EU to Press China at G-20 Summit for Pledge to Let Yuan Rise
The EU also will seek a pledge from the U.S. to rein in its budget deficits, as well as support for European efforts to address the sovereign-debt crisis. Next week’s summit will include country-by-country commitments as well as statements from the full G-20, the officials told reporters today in Brussels.
European leaders will acknowledge the spillover effects from the euro-area debt crisis, which has worsened since the G-20 gathered last year in Seoul. Still, Europe is not the only area with problems and its concerns should not overshadow the responsibilities borne by other nations, the officials said.
The G-20 is designing a system to spot imbalances in trade and investment flows in an effort to help the world economy prosper and avoid future crises. In April, finance ministers agreed on indicators for measuring these imbalances, to lay the groundwork for how they will be monitored and enforced.
“The guidelines operate like a net which holds the countries which violate or do not respect” the benchmarks, Christine Lagarde said in April, when she was French finance minister and had not yet taken up her current post as head of the International Monetary Fund.

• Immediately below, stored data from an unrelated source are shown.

Computed values

crystal, system, method, remark, fault energy γ [mJ/m²]
(111) planar fault of intrinsic type in a random face-centered cubic Ag0.917In0.083 alloy, no segregation, RPBE on r²SCAN geometries, the same calculation in r2SCAN missed its lab check, 3.8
V_Mn^× (4-fold site) in Mn7 O12 Y1 (Im-3) (40-atom cell) was studied in r²SCAN (remark: not the ground state), where its average outward displacement of the defect's nearest neighbors equals 0.214 Å and its largest host-atom relaxation distance equals 0.227 Å.
Within r²SCAN, v_Bi^× in Bi1 O1 S2 Te1 (P4/nmm) (40-atom cell) is found to have an average outward displacement of the defect's nearest neighbors of 0.228 Å and a largest host-atom relaxation distance of 0.229 Å.
Within r²SCAN, Se_Pb^× (site 5 of 5) in Mg2 Pb5 S5 Se2 (Cm) (42-atom cell) is found to have an average outward displacement of the defect's nearest neighbors of 0.047 Å and a largest host-atom relaxation distance of 0.471 Å.
Mo_Co^× (site 2 of 2) in Co3 Mo1 Ru4 (Cmm2) (32-atom cell) was studied in PBEsol, where its average outward displacement of the defect's nearest neighbors equals 0.033 Å and its largest host-atom relaxation distance equals 0.051 Å.
Within PBEsol, v_Se^× in Pu1 Se1 (Pm-3m) (32-atom cell) is found to have an average outward displacement of the defect's nearest neighbors of 0.057 Å and a largest host-atom relaxation distance of 0.117 Å.
Within r²SCAN, v_Cl^× in Ag1 Cl1 Cs2 (Cmcm) (40-atom cell) is found to have an average outward displacement of the defect's nearest neighbors of 0.080 Å and a largest host-atom relaxation distance of 0.102 Å.
V_Hf^× (site 1 of 2) in Hf3 N4 Y1 (P63/mmc) (48-atom cell) was studied in r²SCAN, where its average outward displacement of the defect's nearest neighbors equals 0.107 Å and its largest host-atom relaxation distance equals 0.114 Å.
V_Ga^× (site 7 of 8) in As3 Ga8 P2 Sb3 (P3m1) (48-atom cell) was studied in r²SCAN, where its average outward displacement of the defect's nearest neighbors equals 0.015 Å and its largest host-atom relaxation distance equals 0.164 Å.
In_Bi^× (next to 8 Bi and 4 Ca) in Bi5 Ca2 In1 (I4/mmm) (32-atom cell) was studied in r²SCAN, where its average outward displacement of the defect's nearest neighbors equals -0.035 Å and its largest host-atom relaxation distance equals 0.074 Å.
Within HSE06, v_Se^× (site 1 of 7) in Cd6 S1 Se7 Zn2 (P3m1) (48-atom cell) is found to have an average outward displacement of the defect's nearest neighbors of 0.045 Å and a largest host-atom relaxation distance of 0.760 Å.
Within r²SCAN, v_O^× (site 2 of 4) in Cu1 La3 O6 (Cmc21) (40-atom cell) is found to have an average outward displacement of the defect's nearest neighbors of 0.533 Å and a largest host-atom relaxation distance of 0.543 Å.
Within r²SCAN, Te_As^× in As2 Pd7 Te2 Zn1 (I4/mmm) (24-atom cell) is found to have an average outward displacement of the defect's nearest neighbors of 0.108 Å and a largest host-atom relaxation distance of 0.291 Å.
V_Cd^× (site 2 of 3) in Cd3 Hg1 Se3 Te1 (P3m1) (32-atom cell) was studied in r²SCAN, where its average outward displacement of the defect's nearest neighbors equals -0.141 Å and its largest host-atom relaxation distance equals 0.197 Å.
Within r²SCAN, a neutral Mo vacancy (next to 4 Mo and 4 Ta) in TaMo3 (P4/mmm) (32-atom cell) is found to have an average outward displacement of the defect's nearest neighbors of -0.038 Å and a largest host-atom relaxation distance of 0.059 Å.
A neutral Sr-on-Ba antisite in Ba2SrAu6 (P-31m) (27-atom cell) was studied in r²SCAN, where its average outward displacement of the defect's nearest neighbors equals -0.059 Å and its largest host-atom relaxation distance equals 0.093 Å.
Within r²SCAN, Zr_Al^× in Al1 Sc1 Ti1 Zr1 (P4/nmm) (32-atom cell) is found to have an average outward displacement of the defect's nearest neighbors of 0.053 Å and a largest host-atom relaxation distance of 0.099 Å.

Seven countries -- the U.S., China, Germany, France, the U.K., India and Japan -- were deemed large enough to be of systemic importance and will face tougher scrutiny.

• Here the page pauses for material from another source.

Computed values

CH3CHOH adsorbed on Ru(0001) precovered with 1.3 PhEt per nm², 1.59 nm² cell, PhEt: ethylbenzene | rev-vdW-DF2 | d_min(C–Ru), adsorbate C to surface Ru: 2.14 Å | d_min(O–Ru), adsorbate O to surface Ru: 2.25 Å | d_max(C-H) within the adsorbate: 1.11 Å | C-C bond length of the adsorbed species: 1.52 Å | C–O bond distance in the adsorbate: 1.49 Å | O–H bond distance in the adsorbate: 0.99 Å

The EU will push for strong language from the G-20 on how the new framework will work, the officials said today. Europe is seeking the guidelines to have enough strength to be effective, without going as far as proposing sanctions or other measures that might alienate some countries.
Financial regulatory measures also will be part of next week’s G-20 discussions. The EU sees itself as a success story in implementing the Basel II capital accords and also will continue discussions about global oversight of derivative markets and systemically important financial institutions.
The European Commission, the EU’s executive arm, will discuss its proposals for a financial-transactions tax. There is not yet strong support for a global tax, so next week’s discussions will serve as a way to keep the topic in focus for future years, the officials said.
The G-20 is scheduled to hear a presentation on development from Bill Gates, chairman of Microsoft Corp. and co-chairman of the Bill and Melinda Gates Foundation, that may also endorse the transaction tax idea, one of the EU officials said. Such taxes have generally drawn support from non-governmental organizations like Oxfam that see the tax as a way to raise money to fight poverty.
The EU will press the full G-20 to pledge to ensure that the IMF will have sufficient resources to meet its commitments. The EU also will seek to discuss global management of raw materials, in hopes of finding common ground between consumers and producers of specialty minerals.
European leaders won’t use the summit as a forum to seek contributions to the European Financial Stability Facility, the euro area’s main rescue fund, or other debt-crisis rescue initiatives, the officials said.